>>66714
>Can we morally condemn socialist revolutionaries, given that their fellow countrymen were starving to death?
Yes. That their ideas wouldn't work was clear from the beginning, because their ideas are shit. Look at the kind of utopian bullshit they wrote. The socialist revolutionaries were detached from reality and it shouldn't have taken Mises to make them aware of it. After Mises showed categorically that socialism cannot work, they have even less of an excuse that they couldn't have known better. But of course, they never use that excuse. Might be their ego at work; talk about irony. At least I have never heard of a high-ranking socialist who defected after he has figured out that the socialist utopia is simply unachievable, for economic reasons. Ignorance can be an excuse, but not when you will it.

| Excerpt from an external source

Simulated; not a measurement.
{"formula": "Ba2ZrWO6", "space_group": "I4/mmm", "property": "effective masses", "method": {"name": "r²SCAN+U without spin–orbit coupling or phonons, as the bare bands' conductivity masses, averaged over each edge's carriers at 300 K", "program": "The DFT code and BoltzTraP2 26.3.1"}, "notes": ["A carrier's mass is the harmonic mean over directions.", "The distance to the next band is the least at one k-point, among the states within 0.1 eV of the edge.", "Spin–orbit coupling on its heavy atoms can change the masses markedly.", "The moments are held in their order, which a real crystal may have lost at 300 K. Another order, even of nearly the same energy, can halve or double a heavy mass.", "Values are capped at 50 mₑ. A heavier mass is only rough, and the interpolation's noise can make it far too light.", "These masses can depend strongly on the U, and with the same U two codes differed by a quarter in one of our tests. Real carriers in such a crystal may hop as small polarons, which are left out.", "The remaining notes are on the crystal's structure and ground state.", "The gap in r²SCAN+U may be too narrow, but a U on Mo or W can also open a gap in a crystal that is really a metal.", "The magnetic orders were compared without spin–orbit coupling, which is strong on W, and can change which is lowest.", "r²SCAN+U can choose the wrong magnetic order, or give one to a crystal that really has none."], "caution": "Some of these results are doubtful; see the notes after them.", "structure": {"cell": {"a": 5.829, "c": 8.402}, "sites": [["Ba", "4d", 0, 0.5, 0.25], ["Zr", "2a", 0, 0, 0], ["W", "2b", 0, 0, 0.5], ["O", "4e", 0, 0, 0.249], ["O", "8h", 0.2551, 0.2551, 0]], "relaxed_in": "r²SCAN+U (U = 3 eV on W)", "starting_structure": "a calculated one from the Alexandria database"}, "values": {"electron_mass_mₑ": 0.58, "electron_masses_by_direction_mₑ": {"in the ab plane": 0.39, "along c": "over 50"}, "electron_density_of_states_mass_mₑ": 1.4, "effective_density_of_conduction_states_at_300_K_per_cm3": 4.2e+19, "distance_to_the_next_conduction_band_of_its_spin_eV": 0.62, "hole_mass_mₑ": 3.8, "hole_masses_by_direction_mₑ": {"in the ab plane": 3.8, "along c": 3.9}, "hole_density_of_states_mass_mₑ": 6.6, "effective_density_of_valence_states_at_300_K_per_cm3": 4.3e+20, "distance_to_the_next_valence_band_of_its_spin_eV": 0.01}, "ground_state": {"method": "r²SCAN+U", "program": "dft", "energy_above_hull_meV_per_atom": 32, "magnetic_order": "antiferromagnetic"}, "notes_on_the_results": {"notes": ["Electrons: 0.39 mₑ in the ab plane and 390 along c, with a harmonic mean of 0.58. Their density-of-states mass, with all bands and valleys, is 1.42 mₑ. At the edge's own wavevector, the next band of its spin lies 0.64 eV higher. Among the states within 0.1 eV of the edge, that vertical distance falls to about 0.62 eV.", "The magnetic cell is twice as large as the crystal's primitive cell. That folds the bands, so the next band can be the same one, brought from another wavevector.", "The remaining notes are on the crystal's structure and ground state.", "The lowest calculated mixture of competing phases rests on the fitted energy of W, with which that metal's compounds are usually off by 0.1 eV for each of its atoms, and seldom by over 0.3. Alloys and other metal-rich compounds of W are left out in r²SCAN+U, and one of them might lower the mixture."], "on_the_method": {"known_error": "We have no test on magnets or on bands as narrow as its holes', whose masses depend strongly on the functional and the U, and whose real carriers often hop as small polarons."}}, "run_times": {"this_property": ["r²SCAN+U single point with band energies, 7 runs (20 atoms, 150 k-points, spin-polarised): from 16 s (bands at 1 k-point) to 60 s (bands at 320 k-points) on 16 vCPUs (AMD EPYC), summing to 4.9 min.", "BoltzTraP2, band interpolation and Boltzmann transport (20 atoms, 6 bands, 754 irreducible k-points): 33 s on 4 vCPUs (AMD EPYC).", "Together these used 81 vCPU-minutes."]}}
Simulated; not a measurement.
{"formula": "C15H12MoN2O6", "space_group": "P-1", "property": "electric field gradients and quadrupole couplings", "method": {"name": "r²SCAN+rVV10", "program": "dft", "known_error": "In our tests on 74 crystals, 83 quadrupole couplings of various elements lay typically 10% from the measured ones, and within 25% four times in five, though small ones can be far off."}, "notes": ["The gradients are for atoms at rest. Vzz is the tensor's principal value of largest size. A coupling is the size of eQVzz/h, for the isotope's tabulated quadrupole moment Q (Stone, IAEA, INDC(NDS)-0833, 2021). A site's number counts its element's sites in the structure's order.", "Our tests had no ²H, and no ¹⁴N in a molecule. Where water or a CH₃, NH₃ or NH₄ group turns, a measured coupling is an average, and can be far smaller."], "caution": "Some of these results are doubtful; see the notes after them.", "values": {"sites": {"N1": {"Vzz_1e21_V_per_m2": 4.81, "asymmetry": 0.94, "Vzz_axis": "at 52° to its shortest bond (to C)", "isotope": "14N", "quadrupole_coupling_size_MHz": 2.38, "highest_NQR_line_MHz": 2.34}, "N2": {"Vzz_1e21_V_per_m2": 8.47, "asymmetry": 0.8, "Vzz_axis": "at 52° to its shortest bond (to C)", "isotope": "14N", "quadrupole_coupling_size_MHz": 4.19, "highest_NQR_line_MHz": 3.98}, "H1": {"Vzz_1e21_V_per_m2": 2.69, "asymmetry": 0.07, "isotope": "2H", "quadrupole_coupling_size_MHz": 0.186, "highest_NQR_line_MHz": 0.143}, "H2": {"Vzz_1e21_V_per_m2": 2.7, "asymmetry": 0.08, "isotope": "2H", "quadrupole_coupling_size_MHz": 0.187, "highest_NQR_line_MHz": 0.144}, "H3": {"Vzz_1e21_V_per_m2": 2.73, "asymmetry": 0.1, "isotope": "2H", "quadrupole_coupling_size_MHz": 0.188, "highest_NQR_line_MHz": 0.146}, "H4": {"Vzz_1e21_V_per_m2": 2.72, "asymmetry": 0.08, "isotope": "2H", "quadrupole_coupling_size_MHz": 0.188, "highest_NQR_line_MHz": 0.144}, "H5": {"Vzz_1e21_V_per_m2": 2.84, "asymmetry": 0.09, "isotope": "2H", "quadrupole_coupling_size_MHz": 0.196, "highest_NQR_line_MHz": 0.151}, "H6": {"Vzz_1e21_V_per_m2": 2.88, "asymmetry": 0.09, "isotope": "2H", "quadrupole_coupling_size_MHz": 0.199, "highest_NQR_line_MHz": 0.154}, "H7": {"Vzz_1e21_V_per_m2": 2.94, "asymmetry": 0.04, "isotope": "2H", "quadrupole_coupling_size_MHz": 0.203, "highest_NQR_line_MHz": 0.154}, "H8": {"Vzz_1e21_V_per_m2": 2.92, "asymmetry": 0.08, "isotope": "2H", "quadrupole_coupling_size_MHz": 0.202, "highest_NQR_line_MHz": 0.155}, "H9": {"Vzz_1e21_V_per_m2": 2.86, "asymmetry": 0.07, "isotope": "2H", "quadrupole_coupling_size_MHz": 0.198, "highest_NQR_line_MHz": 0.152}, "H10": {"Vzz_1e21_V_per_m2": 2.91, "asymmetry": 0.08, "isotope": "2H", "quadrupole_coupling_size_MHz": 0.201, "highest_NQR_line_MHz": 0.155}, "H11": {"Vzz_1e21_V_per_m2": 2.9, "asymmetry": 0.06, "isotope": "2H", "quadrupole_coupling_size_MHz": 0.2, "highest_NQR_line_MHz": 0.153}, "H12": {"Vzz_1e21_V_per_m2": 3.24, "asymmetry": 0.16, "isotope": "2H", "quadrupole_coupling_size_MHz": 0.224, "highest_NQR_line_MHz": 0.177}, "Mo": {"Vzz_1e21_V_per_m2": -8.56, "asymmetry": 0.55, "isotope": "95Mo", "quadrupole_coupling_size_MHz": 4.55, "highest_NQR_line_MHz": 1.3}, "C1": {"Vzz_1e21_V_per_m2": 1.62, "asymmetry": 0.64}, "C2": {"Vzz_1e21_V_per_m2": -2.91, "asymmetry": 0.32}, "C3": {"Vzz_1e21_V_per_m2": 4.67, "asymmetry": 0.12}, "C4": {"Vzz_1e21_V_per_m2": 3.41, "asymmetry": 0.58}, "C5": {"Vzz_1e21_V_per_m2": -2.93, "asymmetry": 0.7}, "C6": {"Vzz_1e21_V_per_m2": 2.51, "asymmetry": 0.33}, "C7": {"Vzz_1e21_V_per_m2": 2.48, "asymmetry": 0.39}, "C8": {"Vzz_1e21_V_per_m2": 2.75, "asymmetry": 0.12}, "C9": {"Vzz_1e21_V_per_m2": 3.36, "asymmetry": 0.11}, "C10": {"Vzz_1e21_V_per_m2": -3.54, "asymmetry": 0.26}, "C11": {"Vzz_1e21_V_per_m2": 1.99, "asymmetry": 0.34}, "C12": {"Vzz_1e21_V_per_m2": 1.89, "asymmetry": 0.38}, "C13": {"Vzz_1e21_V_per_m2": 3.27, "asymmetry": 0.09}, "C14": {"Vzz_1e21_V_per_m2": -1.5, "asymmetry": 0.89}, "C15": {"Vzz_1e21_V_per_m2": -3.77, "asymmetry": 0.25}, "O1": {"Vzz_1e21_V_per_m2": 17.4, "asymmetry": 0.67, "isotope": "17O", "quadrupole_coupling_size_MHz": 10.7, "highest_NQR_line_MHz": 3.0}, "O2": {"Vzz_1e21_V_per_m2": 12.9, "asymmetry": 0.08, "isotope": "17O", "quadrupole_coupling_size_MHz": 7.99, "highest_NQR_line_MHz": 2.39}, "O3": {"Vzz_1e21_V_per_m2": 2.64, "asymmetry": 0.96, "isotope": "17O", "quadrupole_coupling_size_MHz": 1.63, "highest_NQR_line_MHz": 0.435}, "O4": {"Vzz_1e21_V_per_m2": 14.5, "asymmetry": 0.68, "isotope": "17O", "quadrupole_coupling_size_MHz": 8.98, "highest_NQR_line_MHz": 2.51}, "O5": {"Vzz_1e21_V_per_m2": 12.4, "asymmetry": 0.12, "isotope": "17O", "quadrupole_coupling_size_MHz": 7.65, "highest_NQR_line_MHz": 2.29}, "O6": {"Vzz_1e21_V_per_m2": 2.67, "asymmetry": 0.91, "isotope": "17O", "quadrupole_coupling_size_MHz": 1.65, "highest_NQR_line_MHz": 0.443}}}, "structure": {"cell": {"a": 9.09, "b": 9.734, "c": 10.238, "alpha": 63.86, "beta": 64.25, "gamma": 89.76}, "sites": [["N", "2i", 0.1767, 0.096, 0.4777], ["N", "2i", 0.2194, 0.2116, 0.3204], ["H", "2i", -0.0151, 0.1966, 0.5578], ["H", "2i", 0.0213, 0.379, 0.7034], ["H", "2i", 0.0604, 0.4725, 0.2482], ["H", "2i", 0.1434, 0.502, 0.7247], ["H", "2i", 0.2158, 0.2739, 0.758], ["H", "2i", 0.2257, 0.8921, 0.1744], ["H", "2i", 0.2292, 0.4306, 0.0635], ["H", "2i", 0.2426, 0.6167, 0.3342], ["H", "2i", 0.3492, 0.0642, 0.8674], ["H", "2i", 0.3523, 0.6154, 0.766], ["H", "2i", 0.3614, 0.7957, 0.0289], ["H", "2i", 0.4123, 0.2977, 0.4881], ["Mo", "2i", 0.3366, 0.9252, 0.4985], ["C", "2i", 0.0203, 0.003, 0.2314], ["C", "2i", 0.0161, 0.2228, -0.003], ["C", "2i", 0.0162, 0.4421, 0.7707], ["C", "2i", 0.0472, 0.1028, 0.5961], ["C", "2i", 0.0555, 0.8764, 0.8305], ["C", "2i", 0.1604, 0.1981, 0.8907], ["C", "2i", 0.1674, 0.9828, 0.1218], ["C", "2i", 0.236, 0.0792, 0.9529], ["C", "2i", 0.3451, 0.4203, 0.9773], ["C", "2i", 0.3556, 0.1987, 0.2131], ["C", "2i", 0.3578, 0.6083, 0.2447], ["C", "2i", 0.4135, 0.5232, 0.8096], ["C", "2i", 0.4251, 0.7084, 0.0764], ["C", "2i", 0.4252, 0.3039, 0.0369], ["C", "2i", 0.4366, 0.4898, 0.3029], ["O", "2i", 0.0624, 0.6633, 0.0545], ["O", "2i", 0.1953, 0.8551, 0.7284], ["O", "2i", 0.2437, 0.7882, 0.4814], ["O", "2i", 0.3626, 0.39, 0.4673], ["O", "2i", 0.4344, 0.0881, 0.2638], ["O", "2i", 0.4715, 0.1237, 0.5117]], "relaxed_in": "r²SCAN+rVV10", "starting_structure": "a measured one from the Crystallography Open Database"}, "ground_state": {"method": "r²SCAN+rVV10", "program": "dft", "energy_above_hull_meV_per_atom": 258, "magnetic_order": "none"}, "notes_on_the_results": {"notes": ["By Löwdin's projections, N1's p orbital along the axis of Vzz holds 1.08 electrons, and the two across it 1.37 each on average; N2's p orbital along the axis of Vzz holds 0.98 electrons, and the two across it 1.42 each on average. These counts move charge from anions to cations, so they compare only between sites with like neighbours, and to about 0.03 electron. In our tests such counts followed large changes of a gradient, but not always those of about 10%.", "Where the asymmetry is near 1, Vzz's sign and axis say little.", "The remaining notes are on the crystal's structure and ground state.", "In our tests on crystals of molecules, so narrow a gap in r²SCAN+rVV10 was typically 25 to 40% narrower than HSE06's."]}, "run_times": {"this_property": ["r²SCAN+rVV10 single point with electric field gradients (72 atoms, 4×4×4 k-mesh): 60 s on 16 vCPUs (Intel Xeon).", "r²SCAN+rVV10 single point (72 atoms, 4×4×4 k-mesh): 1.9 min on 16 vCPUs (Intel Xeon).", "Together these used 46 vCPU-minutes."]}}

There's also the fact that socialist revolutionaries almost never had strong moral sentiments. There are some exceptions, like Orwell and maybe Marcos, but they are just that: Exceptions. It's not just a cliché that socialist revolutions tend to be extraordinarily brutal, and it's common knowledge that the aftermath is often even worse. You cannot tell me that someone who genuinely loves his people, who starts a revolution because he is so outraged at the injustice around him, would concentrate his efforts on stripping "class enemies" naked and showcasing them on butcher hooks, or ripping families apart and sending the unruly members away to be "reeducated". That they interpret this as the good doesn't make it so. Interpreting evil as good is precisely wherein evil lies.